There are those who use LOL as punctuation rather than an indication of laughter. As in, “I just quit my job lol.”
Lest you think I’m poking fun at any of these folks, I’m not. I have a soft spot for all of them. (Not to mention that at one time or another, I’ve done most of these things.) They keep it interesting, and in a world populated with overflowing inboxes and constant text streams, that is a welcome and wonderful thing.
I’ve had a lot of jobs over the years, in gleaming office towers, musty old libraries, and everything in between. Going to each one felt like slipping on a different costume, inhabiting a distinct personality. Each came with its own vernacular, its own code of communication.
In fashion, emoting was unofficially encouraged. If you sent an email without exclamation points, the recipient might think you were mad at them.
At a law firm, inserting one’s personality was frowned upon. If you sent an email with exclamation points, the recipient might think you were frivolous or insane.
During one stint as an executive assistant, part of my job was to sit at my boss’ computer and type her emails for her, as she dictated them. They were often of the brusque variety, unless she was negotiating. Then they became peppered with flattery.

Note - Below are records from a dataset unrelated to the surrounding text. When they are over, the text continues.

Simulation summary

[HSE06] Mn2Al2Ge (P-3m1) (remark: doubtful): elastic stiffness coefficient c44 = 33.89 GPa, Poisson's ratio νH in the Hill approximation = 0.272, longitudinal wave velocity of the polycrystalline aggregate = 4.187 km s⁻¹, polycrystalline shear wave velocity = 2.343 km s⁻¹, θD from elastic constants = 300.6 K
[PET-MAD-S 1.6 (machine-learned potential)] Mg3ZnS4 (No. 166): cell volume per atom = 17.3 Å³ per atom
Simulation summary

Calculations on BaTiO3 [P4mm] (tetragonal perovskite structure, in tension along [110], other stresses relaxed) with RPBE (remark: in r2SCAN the structure is unstable, or nearly so, even before it's strained) yield a true tensile stress (at 1% tensile strain) of 1.74 GPa, a true tensile stress (at 2.5% tensile strain) of 4.53 GPa, a true tensile stress (at 5% tensile strain) of 9.17 GPa, a true tensile stress (at 7.5% tensile strain) of 13.5 GPa, a true tensile stress (at 10% tensile strain) of 17.5 GPa and a true tensile stress (at 12.5% tensile strain) of 21.2 GPa.

With r2SCAN ΔSCF on r2SCAN+rVV10 geometries, we obtain for hydroxylated monoclinic HfO2(-111), with 2.3 terminal OH and 2.3 bridging OH per nm² (remark: its lab check passed, but had no case like this) a core-level O 1s binding energy (interior line, about 5 Å deep, from the vacuum level, calibrated to one measured line) of 535.20 eV.

Calculations on Si2Cl6 adsorbed on a full inhibitor layer of (dimethylamino)trimethylsilane (bound by SiMe3(NMe2) + H* → SiC3H9* + C2H7N; 2.8 per nm²), less one molecule per cell, on OH-terminated amorphous SiO2 (4.1 OH nm⁻²) (10 Pa gas pressure, 1.45 nm² cell) with transition-state theory on r2SCAN+rVV10 (remark: not checked against measurements; one patch of a glass that a learned potential made; the slab has a lower form; with estimated vibrations) yield a log10 of the equilibrium fractional coverage by the intact molecule, ignoring reactions (400 °C) of -9.6.

With DFT (LDA), we obtain for 4H hexagonal CaTiO3 (stress-free) (remark: not checked against measurements; the 4H hexagonal cell's phonons weren't tested) an energy relative to the perovskite phase of 505.4 meV per formula unit.

Calculations on the reaction ScI* + F* + HI(g) → ScI2* + HF(g) at a top Sc atom (originally bonded to 6 F) on ScF3(100) surface at a six-coordinate site (1.62 nm² surface cell) with ωB97M-V//r2SCAN+rVV10 (remark: not checked against measurements) yield a reaction energy of the ligand's uptake of 0.10 eV.

With LAK on r2SCAN geometries, we obtain for an O atom (bonded to 2 In and 2 Zn; 2.98 Å from the defect) at an O vacancy (charge +2; the missing O was bonded to 3 In and 1 Zn; nearest metals In at 2.4 Å, In at 2.5 Å, Zn at 2.7 Å, In at 2.9 Å and Zn at 3.1 Å) in amorphous oxide with a metal composition of In:Ga:Zn = 5:1:6 (remark: such values missed their lab check; a learned potential made the glass) a quadrupole coupling C_Q of ¹⁷O of -2.15 MHz.

With DFT-r2SCAN, we obtain for an unsupported 1.01-nm-thick nanosheet with (0001) faces, made of hexagonal tantalum nitride [P-6m2, hexagonal] (7-atomic-layer slab, Ta termination on both surfaces, 300 K, current ∥ [1-100]) (remark: not checked against measurements; magnetic here, unlike the bulk, perhaps spuriously; functionals differ widely on its moments; another spin state competes) a ballistic conductance per width (Fermi level shifted by -0.2 eV) of 8.99 G₀/nm, a ballistic conductance per width (Fermi level shifted by -0.1 eV) of 7.51 G₀/nm, a ballistic conductance per width (Fermi level shifted by +0.1 eV) of 5.63 G₀/nm and a ballistic conductance per width (Fermi level shifted by +0.2 eV) of 5.01 G₀/nm.

Calculations on an O atom (bonded to 1 In, 1 Ga and 1 Zn; 3.31 Å from the defect) at an O vacancy (charge +2; the missing O was bonded to 2 In and 1 Ga; nearest metals In at 2.1 Å, In at 2.3 Å, Ga at 2.7 Å, Ga at 3.3 Å and Ga at 3.9 Å) in low-density amorphous InGaZnO4 (4.75 g/cm³) with HSE06 on r2SCAN geometries (remark: such values missed their lab check; a learned potential made the glass) yield a quadrupole coupling C_Q of ¹⁷O of 4.76 MHz.

With transition-state theory on rev-vdW-DF2//r2SCAN+rVV10, we obtain for the reaction Ru(chd)(CO)3 → C9H7O3Ru* + H* (by C-H scission; Ru(chd)(CO)3 = tricarbonyl(1,3-cyclohexadiene)ruthenium) at a full inhibitor layer of ethanol (bound by EtOH → C2H5O* + ½ H2; 5.7 per nm²), less one molecule per cell, on Ru(0001) (clean surface) (10 Pa gas pressure, 1.57 nm² cell) (remark: not checked against measurements; an unconfirmed saddle; the inhibitors move aside, over an unknown barrier; with estimated vibrations) a Arrhenius activation energy of the reaction from the adsorbed state (250 °C) of 1.01 eV, a log10 of the rate constant of the reaction from the adsorbed state in s⁻¹ (250 °C) of 0.5, a log10 of the reverse rate constant in s⁻¹ (250 °C) of 4.7 and a log10 of the reaction probability per collision (250 °C) of -12.8.

With r2SCAN+rVV10 with HSE06 band edges, we obtain for the Ru interstitial in γ-indium monoselenide [R3m, rhombohedral] (remark: a lower state may be missing; less sure for a partly filled d or f shell; a charge may not be stable) a transition level above valence band (0/-1) of 1.15 eV and a transition level below conduction band (0/-1) of 0.00 eV.

Calculations on the reaction In(HCOO)* + 2 F* → In vacancy + InF2(HCOO)(g) at a top In atom (originally bonded to 3 O and 3 F) on F-covered bixbyite In2O3(111) with 3.4 F atoms per nm² (1.78 nm² surface cell) with HSE06-D3(BJ)//r2SCAN+rVV10 (remark: not checked against measurements; a state may be metastable) yield a desorption energy of the etch product of 5.67 eV.

With rev-vdW-DF2, we obtain for oxygen ingress at the Al/Co-terminated (110) face of CoAl (oxygen at 1.5 atoms per nm², moving from its lowest energy minimum at depths up to 2.15 Å to its lowest at depths of 2.15 to 4.3 Å) (remark: not checked against measurements) an overall barrier (without zero-point energy) of 0.75 eV, a zero-point correction to the barrier of -0.02 eV and a rate prefactor (300 °C) of 7.5e+12 s⁻¹.

Calculations on L12 ZrRh3 [Pm-3m, cubic] (after r2SCAN structural relaxation) with DFT-HSE06 yield a mean Fermi velocity of 6.84 ×10⁵ m/s.

Calculations on the gas-phase reaction InMe3(PMe3) → InMe3 + PMe3 with r2SCAN-D4//PBE0-D3(BJ) (remark: this method missed its lab check) yield a bond dissociation enthalpy at 298 K of 71.1 kJ/mol.

Calculations on the gas-phase dissociative ionization e⁻ + Fe(C2Me2)(CO)3 → Fe(C2Me2)(CO)2 + CO⁺ + 2 e⁻ (C2Me2: 2-butyne) with PBE0-D3(BJ)//ωB97X-D3(BJ) (remark: not checked against measurements; the double hybrid and the other functionals disagree) yield a thermochemical threshold energy at 0 K of 15.25 eV.

Calculations on an O atom (bonded to 2 In, 1 Ga and 1 Zn at 1.86 to 2.26 Å) in amorphous oxide with a metal composition of In:Ga:Zn = 1:2:1 (defect-free, melt-quenched sample 2) with r2SCAN with semicore states (remark: such values missed their lab check; a learned potential made the glass) yield a quadrupole coupling C_Q of ¹⁷O of 3.05 MHz.

With ωB97M-V//ωB97X-D3(BJ), we obtain for CH2FO⁻(g) → CH2F⁻(g) + O(g) (parent molecule: fluoromethoxy radical) (remark: not checked against measurements) a dissociation energy at 0 K of 6.66 eV.

With r2SCAN+rVV10, we obtain for the reaction B2H6 → H* + B2H5* (dissociative adsorption) on clean (111) surface of Ir (1.02 nm² surface cell) (remark: this method missed its lab check on barriers; no saddle was found) an activation barrier (from the start of the path) of 0.00 eV.

Calculations on the (10-12) surface of WAl5 [P6322] (outer planes as cut: Al2/Al2/AlW/Al2 at depths of 0.0/0.5/1.0/1.5 Å) with rev-vdW-DF2 (remark: not checked against measurements) yield a work function of 4.39 eV.

With RPBE + dilute-defect thermodynamics, we obtain for the Al vacancy in cubic Al2La [Fd-3m, cubic] (remark: the same calculation in r2SCAN missed its lab check on diffusion in compounds) an effective (Arrhenius) formation energy at 300 °C (stoichiometric crystal) of 1.28 eV, an effective (Arrhenius) formation energy at 300 °C (0.2 at.% excess Al) of 1.80 eV and an effective (Arrhenius) formation energy at 300 °C (0.2 at.% excess La) of 0.70 eV.

Calculations on the reaction Mo(cht)(CO)3 → Mo(cht)(CO)3* (between the inhibitors; Mo(cht)(CO)3 = tricarbonyl(cycloheptatriene)molybdenum) at a full inhibitor layer of bis(dimethylamino)dimethylsilane (bound by SiMe2(NMe2)2 → SiC6H17N2* + ½ H2; 2.0 per nm²) on Mo(110) (clean surface) (1.54 nm² supercell) with optB88-vdW//r2SCAN+rVV10 (remark: not checked against measurements; the inhibitors move aside, over an unknown barrier) yield a reaction energy (from the separated reactants to the adsorbed products) of -2.34 eV.

With ωB97M-V/SMD//B3LYP-D4, we obtain for the first intermediate in the aqueous cleavage of the Sn-O bond of Sn(CH3)(OH)2-OSn(OH)2CH3 (a cluster model of a tin-oxo resist) by HF2⁻ with NH4⁺ (3 further explicit waters, etchant at 1 mol/L, its parts already together, a path on which the metal first binds the new group; at this point: with the bond whole and a new group other than water on the metal) a Sn-O Wiberg bond order (bond to the leaving group) of 0.65, an intrinsic atomic orbital charge on the central Sn of 1.87 e, an intrinsic atomic orbital charge on the leaving O of -1.00 e and a Sn-F Wiberg bond order (new bond) of 0.42.

Calculations on rock-salt lanthanum bismuthide (after r2SCAN structural relaxation) with HSE06 + Boltzmann transport with a constant relaxation time (remark: the same calculation in r2SCAN missed its lab check on Hall coefficients for a constant mean free path; without dispersion, so weakly bound layers or chains may lie too far apart; its Fermi surface is small, so slight doping could change this greatly; the mean Hall coefficient's sign depends on the scattering that is assumed) yield an ordinary weak-field Hall coefficient at 295 K (negative if electron-like) of -34.8 ×10⁻¹⁰ m³/C.

Calculations on an O atom (bonded to 4 In; 3.05 Å from the defect) at interstitial H (charge -1; as a hydroxyl; nearest metals In at 2.6 Å, In at 2.8 Å, In at 2.8 Å, In at 2.9 Å and Ga at 3.0 Å) in amorphous oxide of In and Ga in the atomic ratio 3:1 with DFT-r2SCAN (remark: not checked against measurements; a learned potential made the glass; the structure isn't a minimum in HSE06; it may ionize in a larger cell; metals trap two of the electrons, and in HSE06 such forms are almost never as stable as charge +1; includes a lasting rearrangement of the glass; without the cell's charged background, about 0.2 eV higher per unit of positive charge; with the core hole its sign may differ) yield an initial-state O 1s binding-energy shift (relative to its element's mean in the defect-free film) of 0.00 eV and an initial-state O 1s binding-energy shift (relative to the same atom without the defect) of -0.59 eV.

Calculations on a missing silicon atom near the interface of pseudomorphic Si0.75Ge0.25 on Si(001) (at a depth of 7.6 Å in the Si0.75Ge0.25 from interface 1, with 1 Ge + 3 Si as nearest neighbors) with DFT-HSE06 (remark: one site in one model) yield a net spin moment (charge state +1) of 1 μB, a shortest distance across the vacancy, Si-Ge (charge state +1) of 3.01 Å and a largest Hirshfeld spin of one atom, on Si (charge state +1) of 0.40 μB.

Calculations on loss of one H atom from adsorbed CH3C(CH3)NCH to the surface, forming CH3C(CH2)NCH* and H*, on Si-terminated CoSi2(111) with optB88-vdW//rev-vdW-DF2 (remark: the same calculation in rev-vdW-DF2 missed its lab check) yield an activation barrier from the adsorbed reactant of 1.05 eV.

Calculations on Se on a lattice site in diamond-cubic germanium [Fd-3m, cubic] (using measured cell parameters, net charge +2) with DFT-r2SCAN (remark: such values missed their lab check; one k-point can split like atoms by about 0.3 eV) yield an initial-state Ge 2p binding-energy shift from the perfect crystal (mean over 4 atoms 2.6 Å from the defect's centre) of 1.13 eV and an initial-state Ge 2p binding-energy shift from the perfect crystal (mean over 12 atoms 4.0 Å from the defect's centre) of 0.46 eV.

With scalar-relativistic r2SCAN, we obtain for the Co + Te system (two neutral atoms in free space) (lowest electronic state identified) a highest occupied orbital energy (0.7 Å apart) of -5.82 eV, a highest occupied orbital energy (0.8 Å apart) of -6.07 eV, a highest occupied orbital energy (0.9 Å apart) of -6.13 eV, a highest occupied orbital energy (1 Å apart) of -5.59 eV, a highest occupied orbital energy (1.1 Å apart) of -4.89 eV and a highest occupied orbital energy (1.2 Å apart) of -4.82 eV.

With TASK, we obtain for interstitial-type O defect near the boundary of non-crystalline HfO2 on non-crystalline InGaZnO4 (1.4 Å from interface 1 in a-InGaZnO4, bonded to 1 O for q = +2 and to 1 Ga + 3 Zn for q = -2) (remark: one site in one model; includes a wider rearrangement of the stack; the defect moves or rebonds away from this site; the same calculation in HSE06 missed its lab check) a transition level above valence band of amorphous InGaZnO4 (0/-2) of 1.12 eV.

With DFT-HSE06, we obtain for Ge at the Mg position in cubic magnesium oxide [Fm-3m, cubic] (global-minimum configuration found for each charge state) (remark: not checked against measurements) a change in formation energy at a hydrostatic volume change of -1.5% (charge 0) of 152 meV, a change in formation energy at a hydrostatic volume change of +1.5% (charge 0) of -146 meV, a change in formation energy at -2% biaxial strain in the (001) plane (charge 0) of 292 meV, a change in formation energy at +2% biaxial strain in the (001) plane (charge 0) of -249 meV, a change in formation energy at -1% strain under uniaxial stress along [110] (charge 0) of 64 meV and a change in formation energy at +1% strain under uniaxial stress along [110] (charge 0) of -64 meV.

With HSE06 ΔSCF on r2SCAN geometries, we obtain for In on Sn's site next to a vacancy of O in rutile SnO2 [P42/mnm] (charge +1, atom: Sn with 5 O at 1.95 to 2.04 Å, 2.3 Å from the defect) (remark: such values missed their lab check, which had only other elements) a core-level Sn 3d binding-energy shift (relative to the perfect crystal) of 0.87 eV.

Calculations on the As–vacancy pair (E center) in diamond cubic silicon (charge 0, spin 1/2, about Cs symmetry, nucleus: Si with 4 Si at 2.36 Å, 5.92 Å from the atom with the most spin, mean of 2 alike) with DFT-HSE06 (remark: the isotropic part lacks core polarization) yield a principal ²⁹Si hyperfine value (smallest in size) of -9.27 MHz, a principal ²⁹Si hyperfine value (middle in size) of -9.69 MHz and a principal ²⁹Si hyperfine value (largest in size) of -15.3 MHz.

There were emails about following up and bumping something to the top of the inbox and circling back by EOD. There were emails with CAPITALIZATION sprinkled throughout, SOMETIMES without any discernible LOGIC. And don’t get me started on the signatures. One could spend precious hours decoding or otherwise overthinking email sign-offs. And plenty of people do.
I just about remember the time before email, before text, before apps. A time when hands did not appear to come attached to little screens.
These days, my own hands can often be found wielding dog videos. I never set out to watch them, but they have a way of finding me. Whenever I see one—after I laugh or cry or sing along to “the cheese tax”—I am reminded of the cave paintings at Lascaux.
A wildly distant cousin of today’s animal memes, the 17,000-year-old images show an exceptionally detailed glimpse of humans and animals. Archaeologists interpret them as part of a spiritual ritual, the evidence of an emerging human consciousness.
What went through the minds of the people who painted them? What were their relationships like—to animals, to the world, to each other? And how were they communicated?
It is the nature of things to change. Even as nature stays the same.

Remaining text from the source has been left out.